:: Exercise requirements ::
Nothing is to be altered; the data must be repeated exactly.

:: Data extract ::

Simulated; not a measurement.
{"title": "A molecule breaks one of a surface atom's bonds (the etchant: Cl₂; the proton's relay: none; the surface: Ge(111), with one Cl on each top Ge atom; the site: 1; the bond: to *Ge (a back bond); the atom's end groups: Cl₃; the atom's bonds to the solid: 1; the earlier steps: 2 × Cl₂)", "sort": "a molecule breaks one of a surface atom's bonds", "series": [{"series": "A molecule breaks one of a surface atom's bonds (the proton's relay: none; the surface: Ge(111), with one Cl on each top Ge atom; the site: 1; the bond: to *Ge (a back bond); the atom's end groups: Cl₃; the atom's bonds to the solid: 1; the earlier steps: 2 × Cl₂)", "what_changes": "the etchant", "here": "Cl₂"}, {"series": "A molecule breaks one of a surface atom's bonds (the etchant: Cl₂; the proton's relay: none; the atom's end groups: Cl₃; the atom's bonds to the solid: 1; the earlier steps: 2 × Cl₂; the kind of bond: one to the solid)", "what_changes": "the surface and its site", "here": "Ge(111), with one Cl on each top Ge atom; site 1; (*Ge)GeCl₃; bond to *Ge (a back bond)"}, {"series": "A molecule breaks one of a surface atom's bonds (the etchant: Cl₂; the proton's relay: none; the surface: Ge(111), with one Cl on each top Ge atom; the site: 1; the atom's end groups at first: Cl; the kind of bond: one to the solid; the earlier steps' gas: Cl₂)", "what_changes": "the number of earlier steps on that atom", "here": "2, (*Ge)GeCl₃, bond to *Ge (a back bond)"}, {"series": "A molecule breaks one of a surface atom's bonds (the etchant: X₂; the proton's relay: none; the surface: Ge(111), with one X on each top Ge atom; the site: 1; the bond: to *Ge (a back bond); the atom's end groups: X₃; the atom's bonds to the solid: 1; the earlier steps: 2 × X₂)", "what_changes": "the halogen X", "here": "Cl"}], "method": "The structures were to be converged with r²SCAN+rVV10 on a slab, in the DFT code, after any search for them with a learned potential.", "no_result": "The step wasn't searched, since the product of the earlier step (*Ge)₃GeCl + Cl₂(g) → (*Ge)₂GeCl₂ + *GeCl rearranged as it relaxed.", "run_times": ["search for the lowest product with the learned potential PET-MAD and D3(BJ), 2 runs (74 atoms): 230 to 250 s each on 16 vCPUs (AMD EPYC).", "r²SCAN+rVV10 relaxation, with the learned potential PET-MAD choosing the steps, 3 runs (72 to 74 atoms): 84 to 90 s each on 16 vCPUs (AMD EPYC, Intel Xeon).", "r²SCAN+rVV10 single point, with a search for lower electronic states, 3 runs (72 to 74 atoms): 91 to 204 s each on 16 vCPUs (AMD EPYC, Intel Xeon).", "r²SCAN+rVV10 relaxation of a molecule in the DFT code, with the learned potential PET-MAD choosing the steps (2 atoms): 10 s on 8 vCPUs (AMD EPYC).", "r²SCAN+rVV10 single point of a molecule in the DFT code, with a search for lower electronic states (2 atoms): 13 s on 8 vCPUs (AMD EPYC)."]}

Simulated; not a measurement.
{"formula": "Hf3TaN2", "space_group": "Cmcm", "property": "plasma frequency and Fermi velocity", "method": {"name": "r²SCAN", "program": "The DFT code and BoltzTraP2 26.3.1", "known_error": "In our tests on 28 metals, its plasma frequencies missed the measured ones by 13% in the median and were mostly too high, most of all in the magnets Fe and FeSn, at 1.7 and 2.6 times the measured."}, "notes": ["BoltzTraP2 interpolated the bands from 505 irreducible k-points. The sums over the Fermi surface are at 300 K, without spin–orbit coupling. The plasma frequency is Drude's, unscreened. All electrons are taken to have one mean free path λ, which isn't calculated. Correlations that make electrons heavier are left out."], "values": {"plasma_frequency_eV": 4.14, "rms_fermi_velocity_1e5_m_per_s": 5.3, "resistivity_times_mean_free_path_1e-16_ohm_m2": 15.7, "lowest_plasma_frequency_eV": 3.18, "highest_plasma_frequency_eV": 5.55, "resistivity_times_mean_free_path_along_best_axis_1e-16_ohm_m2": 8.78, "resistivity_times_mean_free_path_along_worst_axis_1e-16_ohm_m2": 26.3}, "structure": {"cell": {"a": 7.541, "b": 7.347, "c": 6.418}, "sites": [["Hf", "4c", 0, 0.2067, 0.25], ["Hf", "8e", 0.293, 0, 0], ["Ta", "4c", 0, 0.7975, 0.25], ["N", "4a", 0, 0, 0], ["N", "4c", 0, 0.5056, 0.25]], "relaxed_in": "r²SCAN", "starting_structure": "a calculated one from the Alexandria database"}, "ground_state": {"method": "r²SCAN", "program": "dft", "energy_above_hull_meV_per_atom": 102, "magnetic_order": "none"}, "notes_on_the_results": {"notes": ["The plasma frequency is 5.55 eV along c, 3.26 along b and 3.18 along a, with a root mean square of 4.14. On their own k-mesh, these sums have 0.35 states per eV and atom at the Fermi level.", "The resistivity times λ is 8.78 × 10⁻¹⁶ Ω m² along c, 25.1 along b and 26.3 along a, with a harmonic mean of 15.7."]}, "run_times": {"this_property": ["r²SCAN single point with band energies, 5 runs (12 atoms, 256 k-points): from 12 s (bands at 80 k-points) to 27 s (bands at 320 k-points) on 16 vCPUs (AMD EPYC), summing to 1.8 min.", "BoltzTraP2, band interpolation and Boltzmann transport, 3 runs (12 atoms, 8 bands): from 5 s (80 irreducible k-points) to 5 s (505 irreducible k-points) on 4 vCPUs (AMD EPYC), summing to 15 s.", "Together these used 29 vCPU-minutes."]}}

:: Output of the task ::
Simulated; not a measurement.
{"title": "A molecule breaks one of a surface atom's bonds (the etchant: Cl₂; the proton's relay: none; the surface: Ge(111), with one Cl on each top Ge atom; the site: 1; the bond: to *Ge (a back bond); the atom's end groups: Cl₃; the atom's bonds to the solid: 1; the earlier steps: 2 × Cl₂)", "sort": "a molecule breaks one of a surface atom's bonds", "series": [{"series": "A molecule breaks one of a surface atom's bonds (the proton's relay: none; the surface: Ge(111), with one Cl on each top Ge atom; the site: 1; the bond: to *Ge (a back bond); the atom's end groups: Cl₃; the atom's bonds to the solid: 1; the earlier steps: 2 × Cl₂)", "what_changes": "the etchant", "here": "Cl₂"}, {"series": "A molecule breaks one of a surface atom's bonds (the etchant: Cl₂; the proton's relay: none; the atom's end groups: Cl₃; the atom's bonds to the solid: 1; the earlier steps: 2 × Cl₂; the kind of bond: one to the solid)", "what_changes": "the surface and its site", "here": "Ge(111), with one Cl on each top Ge atom; site 1; (*Ge)GeCl₃; bond to *Ge (a back bond)"}, {"series": "A molecule breaks one of a surface atom's bonds (the etchant: Cl₂; the proton's relay: none; the surface: Ge(111), with one Cl on each top Ge atom; the site: 1; the atom's end groups at first: Cl; the kind of bond: one to the solid; the earlier steps' gas: Cl₂)", "what_changes": "the number of earlier steps on that atom", "here": "2, (*Ge)GeCl₃, bond to *Ge (a back bond)"}, {"series": "A molecule breaks one of a surface atom's bonds (the etchant: X₂; the proton's relay: none; the surface: Ge(111), with one X on each top Ge atom; the site: 1; the bond: to *Ge (a back bond); the atom's end groups: X₃; the atom's bonds to the solid: 1; the earlier steps: 2 × X₂)", "what_changes": "the halogen X", "here": "Cl"}], "method": "The structures were to be converged with r²SCAN+rVV10 on a slab, in the DFT code, after any search for them with a learned potential.", "no_result": "The step wasn't searched, since the product of the earlier step (*Ge)₃GeCl + Cl₂(g) → (*Ge)₂GeCl₂ + *GeCl rearranged as it relaxed.", "run_times": ["search for the lowest product with the learned potential PET-MAD and D3(BJ), 2 runs (74 atoms): 230 to 250 s each on 16 vCPUs (AMD EPYC).", "r²SCAN+rVV10 relaxation, with the learned potential PET-MAD choosing the steps, 3 runs (72 to 74 atoms): 84 to 90 s each on 16 vCPUs (AMD EPYC, Intel Xeon).", "r²SCAN+rVV10 single point, with a search for lower electronic states, 3 runs (72 to 74 atoms): 91 to 204 s each on 16 vCPUs (AMD EPYC, Intel Xeon).", "r²SCAN+rVV10 relaxation of a molecule in the DFT code, with the learned potential PET-MAD choosing the steps (2 atoms): 10 s on 8 vCPUs (AMD EPYC).", "r²SCAN+rVV10 single point of a molecule in the DFT code, with a search for lower electronic states (2 atoms): 13 s on 8 vCPUs (AMD EPYC)."]}

Simulated; not a measurement.
{"formula": "Hf3TaN2", "space_group": "Cmcm", "property": "plasma frequency and Fermi velocity", "method": {"name": "r²SCAN", "program": "The DFT code and BoltzTraP2 26.3.1", "known_error": "In our tests on 28 metals, its plasma frequencies missed the measured ones by 13% in the median and were mostly too high, most of all in the magnets Fe and FeSn, at 1.7 and 2.6 times the measured."}, "notes": ["BoltzTraP2 interpolated the bands from 505 irreducible k-points. The sums over the Fermi surface are at 300 K, without spin–orbit coupling. The plasma frequency is Drude's, unscreened. All electrons are taken to have one mean free path λ, which isn't calculated. Correlations that make electrons heavier are left out."], "values": {"plasma_frequency_eV": 4.14, "rms_fermi_velocity_1e5_m_per_s": 5.3, "resistivity_times_mean_free_path_1e-16_ohm_m2": 15.7, "lowest_plasma_frequency_eV": 3.18, "highest_plasma_frequency_eV": 5.55, "resistivity_times_mean_free_path_along_best_axis_1e-16_ohm_m2": 8.78, "resistivity_times_mean_free_path_along_worst_axis_1e-16_ohm_m2": 26.3}, "structure": {"cell": {"a": 7.541, "b": 7.347, "c": 6.418}, "sites": [["Hf", "4c", 0, 0.2067, 0.25], ["Hf", "8e", 0.293, 0, 0], ["Ta", "4c", 0, 0.7975, 0.25], ["N", "4a", 0, 0, 0], ["N", "4c", 0, 0.5056, 0.25]], "relaxed_in": "r²SCAN", "starting_structure": "a calculated one from the Alexandria database"}, "ground_state": {"method": "r²SCAN", "program": "dft", "energy_above_hull_meV_per_atom": 102, "magnetic_order": "none"}, "notes_on_the_results": {"notes": ["The plasma frequency is 5.55 eV along c, 3.26 along b and 3.18 along a, with a root mean square of 4.14. On their own k-mesh, these sums have 0.35 states per eV and atom at the Fermi level.", "The resistivity times λ is 8.78 × 10⁻¹⁶ Ω m² along c, 25.1 along b and 26.3 along a, with a harmonic mean of 15.7."]}, "run_times": {"this_property": ["r²SCAN single point with band energies, 5 runs (12 atoms, 256 k-points): from 12 s (bands at 80 k-points) to 27 s (bands at 320 k-points) on 16 vCPUs (AMD EPYC), summing to 1.8 min.", "BoltzTraP2, band interpolation and Boltzmann transport, 3 runs (12 atoms, 8 bands): from 5 s (80 irreducible k-points) to 5 s (505 irreducible k-points) on 4 vCPUs (AMD EPYC), summing to 15 s.", "Together these used 29 vCPU-minutes."]}}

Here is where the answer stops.